2a. Do you think that there is a fixed amount of resources for Filipinos to share, which makes a smaller population better?
2b. And could this output be maintained when population diminishes?
2c. Couldn’t something be done to increase resources per person, apart from population control, instead of merely splitting up a predetermined pie?
2d. Wouldn’t it help more to remove barriers to local and foreign investments?
3a. Japan and other developed nations in Asia have larger population densities than the Philippines, and third-world nations in Africa have smaller population densities. Why?
3b. Couldn’t other economic and political conditions be focused on instead, to achieve the desired prosperity?
I’ve addressed most of this stuff before in my earlier articles. I will now contemplate on what the passage, or non-passage of this bill, will mean in the greater scheme of things.

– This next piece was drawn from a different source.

["Hf", 0.3833, 0.7744, 0.8538], ["N", 0.8486, 0.1338, 0.6412], ["Hf", 0.3436, 0.3337, 0.6657], ["N", 0.0385, 0.329, 0.8554], ["Hf", 0.179, 0.4197, 0.818], ["Y", 0.9871, 0.6405, 0.9317], ["Y", 0.0042, 0.9112, 0.663], ["N", 0.3409, 0.0753, 0.904], ["O", 0.1664, 0.7804, 0.9606], ["Y", 0.7411, 0.5751, 0.6773], ["Y", 0.463, 0.7131, 0.9328], ["O", 0.8384, 0.0676, 0.7652], ["Hf", 0.2169, 0.478, 0.7257], ["Hf", 0.5379, 0.2151, 0.723], ["N", 0.9017, 0.0486, 0.9039], ["Y", 0.1412, 0.6663, 0.7747], ["N", 0.4866, 0.8257, 0.8929], ["Hf", 0.0145, 0.1264, 0.8487], ["Hf", 0.3435, 0.0304, 0.6701], ["O", 0.4529, 0.1706, 0.7629], ["Hf", 0.1536, 0.946, 0.8245], ["Y", 0.472, 0.6726, 0.6716], ["O", 0.8319, 0.1674, 0.9625], ["O", 0.2088, 0.6071, 0.879], ["Y", 0.7997, 0.6536, 0.7953], ["N", 0.1779, 0.8609, 0.6458], ["N", 0.5227, 0.501, 0.6491], ["O", 0.5358, 0.3451, 0.8598], ["O", 0.8492, 0.7807, 0.7015], ["N", 0.4806, 0.0277, 0.7043], ["N", 0.4885, 0.9806, 0.9569], ["Hf", 0.4499, 0.0371, 0.7929], ["O", 0.3266, 0.6347, 0.7534], ["O", 0.4957, 0.9058, 0.7695], ["Y", 0.0652, 0.6246, 0.8435], ["O", 0.4159, 0.5249, 0.9043], ["O", 0.5929, 0.8464, 0.7075], ["N", 0.1764, 0.3487, 0.9583], ["O", 0.8219, 0.0143, 0.8376], ["Y", 0.6646, 0.0284, 0.6719], ["Y", 0.7019, 0.9533, 0.8778], ["N", 0.0254, 0.8387, 0.9134], ["N", 0.3052, 0.1339, 0.9603], ["O", 0.6437, 0.8376, 0.6454], ["O", 0.3361, 0.172, 0.6411], ["O", 0.1763, 0.2519, 0.9057], ["N", 0.1142, 0.1157, 0.8113], ["O", 0.3225, 0.667, 0.6417], ["O", 0.8505, 0.6746, 0.959], ["O", 0.4851, 0.5344, 0.9616], ["O", 0.1589, 0.276, 0.7402], ["Hf", 0.004, 0.2685, 0.6654], ["O", 0.8371, 0.2151, 0.6957], ["Y", 0.479, 0.125, 0.8665], ["Y", 0.4702, 0.6339, 0.7915], ["Y", 0.8704, 0.3491, 0.8784], ["N", 0.0842, 0.1448, 0.6806], ["O", 0.9567, 0.6101, 0.6988], ["O", 0.9485, 0.6842, 0.7614], ["Y", 0.8405, 0.8548, 0.935], ["Hf", 0.1451, 0.0487, 0.9034], ["N", 0.2383, 0.6215, 0.816], ["Hf", 0.9279, 0.7778, 0.8733], ["N", 0.9623, 0.7573, 0.8297], ["O", 0.676, 0.1657, 0.7987], ["O", 0.6797, 0.1599, 0.8875]]}, "definitions": "The barrier for holes is the channel's valence edge less the insulator's, and that for electrons is the insulator's conduction edge less the channel's. By our own rule, the glass's valence edge passes over one filled level for every 20 anions, which in oxides usually puts it 0.2 to 0.7 eV under the highest, and with nitrogen can put it further. Its conduction edge passes over up to as many empty levels that are spread over fewer than ten atoms.", "run_times": ["r²SCAN and HSE06 on the channel's crystal (4 atoms): 11 s on 16 vCPUs (Intel Xeon).", "melt, quench and vibrations of the glass with PET-MAD, 6 runs (101 atoms): 1,711 to 2,421 s each on 4 vCPUs (AMD EPYC).", "r²SCAN relaxation of the glass in the DFT code, 6 runs (101 atoms): 161 to 929 s each on 16 vCPUs (AMD EPYC, Intel Xeon).", "levels of the glass in the DFT code, once with HSE06 and twice with dielectric-dependent PBE0, 6 runs (101 atoms): 604 to 1,437 s each on 16 vCPUs (AMD EPYC, Intel Xeon).", "melt and quench of the insulator on the channel with PET-MAD, 10 runs (282 atoms): 1,095 to 2,235 s each on 16 vCPUs (AMD EPYC, Intel Xeon).", "r²SCAN relaxation of the stack in the DFT code, 10 runs (372 atoms): 443 to 841 s each on 16 vCPUs (AMD EPYC, Intel Xeon)."]}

If the RH bill does become law, it’s not going to herald doomsday. Sadly, it’s just one of thousands of laws that foist government control on our lives and make for poverty in the country. The billions to be spent on such an inane law are peanuts to the destruction of wealth as perpetuated by the continued existence of the DepEd, Customs, DTI, Bangko Sentral, DENR, etc.
If the RH bill is thwarted, in spite of Lea Salonga’s rendition of ‘Imagine,’ we’ll still have a juggernaut of a state to deal with, unless the RH bill is defeated by good economics (unlikely), which makes it a potential starting point for educating the public en masse and making government intervention politically unpalatable.